Removing Unsafe Characters

Praethen has asked for the wisdom of the Perl Monks concerning the following question:

I'll do my best to get this right though I warn this is not an Intrepid approved post.

I have 40,000 mostly HTML files that are generally displayed through a perl script (usually one at a time). Many of these files seem to contain, what looks like, nasty unicode characters that browsers tend to render as boxes, question marks or their flavor for "I can't print this character" of the week.

I'm trying to scrub out these nasty unicode characters, I'm using (with success) $input =~ s/[^\x00-\x7F^\xA1-\xFF]/\ /g;

This seems to work fairly well but it means I lose characters in \xA0 - \xFF range -- which is unfortunate because I'd rather convert those to their HTML equivalent. (So its resumé instead of resum )

I came up with two techniques for this that I *thought* would work but I cannot find an acceptable syntax.

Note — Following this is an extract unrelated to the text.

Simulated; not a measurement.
{"formula": "ScNiIrSn", "space_group": "F-43m", "property": "plasma frequency and Fermi velocity", "method": {"name": "r²SCAN", "program": "The DFT code and BoltzTraP2 26.3.1", "known_error": "In our tests on 28 metals, its plasma frequencies missed the measured ones by 13% in the median and were mostly too high, most of all in the magnets Fe and FeSn, at 1.7 and 2.6 times the measured."}, "notes": ["BoltzTraP2 interpolated the bands from 169 irreducible k-points. The sums over the Fermi surface are at 300 K, without spin–orbit coupling, averaged over magnetic domains. The plasma frequency is Drude's, unscreened. All electrons are taken to have one mean free path λ, which isn't calculated. Correlations that make electrons heavier are left out.", "These are the figures of the magnetic order that is given, and can change much with that order.", "The remaining notes are on the crystal's structure and ground state.", "r²SCAN can give a metal moments that are too large, or that the real one lacks, and can choose the wrong order."], "structure": {"cell": {"a": 6.352}, "sites": [["Sc", "4a", 0, 0, 0], ["Ni", "4c", 0.25, 0.25, 0.25], ["Ir", "4d", 0.75, 0.75, 0.75], ["Sn", "4b", 0.5, 0.5, 0.5]], "relaxed_in": "r²SCAN", "starting_structure": "a calculated one from the Alexandria database"}, "values": {"plasma_frequency_eV": 2.21, "rms_fermi_velocity_1e5_m_per_s": 2.39, "resistivity_times_mean_free_path_1e-16_ohm_m2": 30.8}, "ground_state": {"method": "r²SCAN", "program": "dft", "energy_above_hull_meV_per_atom": 71, "magnetic_order": "antiferromagnetic"}, "notes_on_the_results": {"notes": ["On their own k-mesh, these sums have 0.52 states per eV and atom at the Fermi level."]}, "run_times": {"this_property": ["r²SCAN single point with band energies, 3 runs (8 atoms, 864 k-points, spin-polarised): from 17 s (bands at 88 k-points) to 38 s (bands at 320 k-points) on 16 vCPUs (AMD EPYC), summing to 77 s.", "BoltzTraP2, band interpolation and Boltzmann transport, 2 runs (8 atoms, 10 bands): 4 s (88 irreducible k-points) and 5 s (169 irreducible k-points) on 4 vCPUs (AMD EPYC).", "Together these used 21 vCPU-minutes."]}}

1. Search for the high-range codes where there are HTML equivalents (\xA0-\xFF), decode into decimal and place appropriate HTML pre- and suffix (i.e. \xE9 becomes é) $input =~ s/([\xA0-\xFF])/&#ord($1);/gie;

That will fail, because it's trying to evaluate &# and it can't. That's my problem... and maybe it's a very novice issue but don't know how to get the &# prefix and the ; suffix in there, I've tried a dozen methods but all of them are wrong.

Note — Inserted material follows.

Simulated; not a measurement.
{"formula": "Y4ScSe4", "space_group": "I4/m", "property": "magnetic ground state among collinear orders", "method": {"name": "r²SCAN", "program": "dft", "known_error": "On metals with no moment on V to Ni or in an f shell in our tests, it told rightly whether a magnet has a net moment or is an antiferromagnet in 4 of 7, gave moments to 7 of 18 that have no magnetic order, and made weak magnets' moments several times too large. Its competing phases and elements may have used any of our builds. Put on one zero, their energies agreed within 0.13 meV per atom in nine of ten, but about one magnetic run in fifty ended in another state."}, "notes": ["The moments are spins alone, and a site's is that within a sphere whose radius is about 0.4 of its atom's shortest bond."], "caution": "Some of these results are doubtful; see the notes after them.", "structure": {"cell": {"a": 8.813, "c": 5.739}, "sites": [["Y", "8h", 0.2127, 0.4048, 0], ["Sc", "2a", 0, 0, 0], ["Se", "8h", 0.0919, 0.7048, 0]], "relaxed_in": "r²SCAN", "starting_structure": "a calculated one from the Alexandria database"}, "values": {"magnetic_order": "antiferromagnetic", "kind_of_order_is_decided_in_this_method": true, "net_moment_μB_per_formula_unit": 0.0, "site_moments_μB": {"Y": [0.05, -0.05], "Sc": [0.3, -0.3]}, "list_of_orders": [{"order": "the ground state's order (spins opposed in half of the Sc–Sc pairs at 6.86 Å)", "energy_meV_per_magnetic_atom": -16.8}, {"order": "spins opposed in all of the Sc–Sc pairs at 6.86 Å", "energy_meV_per_magnetic_atom": -16.2}, {"order": "parallel spins", "energy_meV_per_magnetic_atom": 0}, {"order": "no moments", "energy_meV_per_magnetic_atom": 5.7}]}, "ground_state": {"method": "r²SCAN", "program": "dft", "energy_above_hull_meV_per_atom": 78}, "notes_on_the_results": {"notes": ["By their coarse meshes of k-points, the list's energies can be several meV off.", "Spins are parallel out to 5.74 Å, and opposed in half of the Sc–Sc pairs at 6.86 Å and in all at 8.81 Å. The spins form alternating (110) layers, 6.2 Å apart. DFT often gives a metal weak moments that the real one lacks, so this one's may not be real.", "This is the lowest state found from seven collinear starts. The list's distances and energies, per Sc, are from rougher runs with fewer k-points, on the structure relaxed from parallel spins. With the two compared states relaxed and with the full k-points, this state lies 6.2 meV per Sc below parallel spins."]}}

2. bobf kindly put me onto http://search.cpan.org/~gaas/HTML-Parser-3.60/lib/HTML/Entities.pm -- I tried using encode_entities($input, "\xA0-\xFF"); (I tried the decimal equivalent as well) but no love. If I simply use encode_entities it likes to eat the < and > tags (obviously) and that's bad for all the HTML.

Option 2 seems like a more reasonable solution than my hack but I don't know how to modify it for my purposes. Sorry for the long post but in prepping this I didn't want to be guilty of the XY problem. Have a good eve.

Thanks.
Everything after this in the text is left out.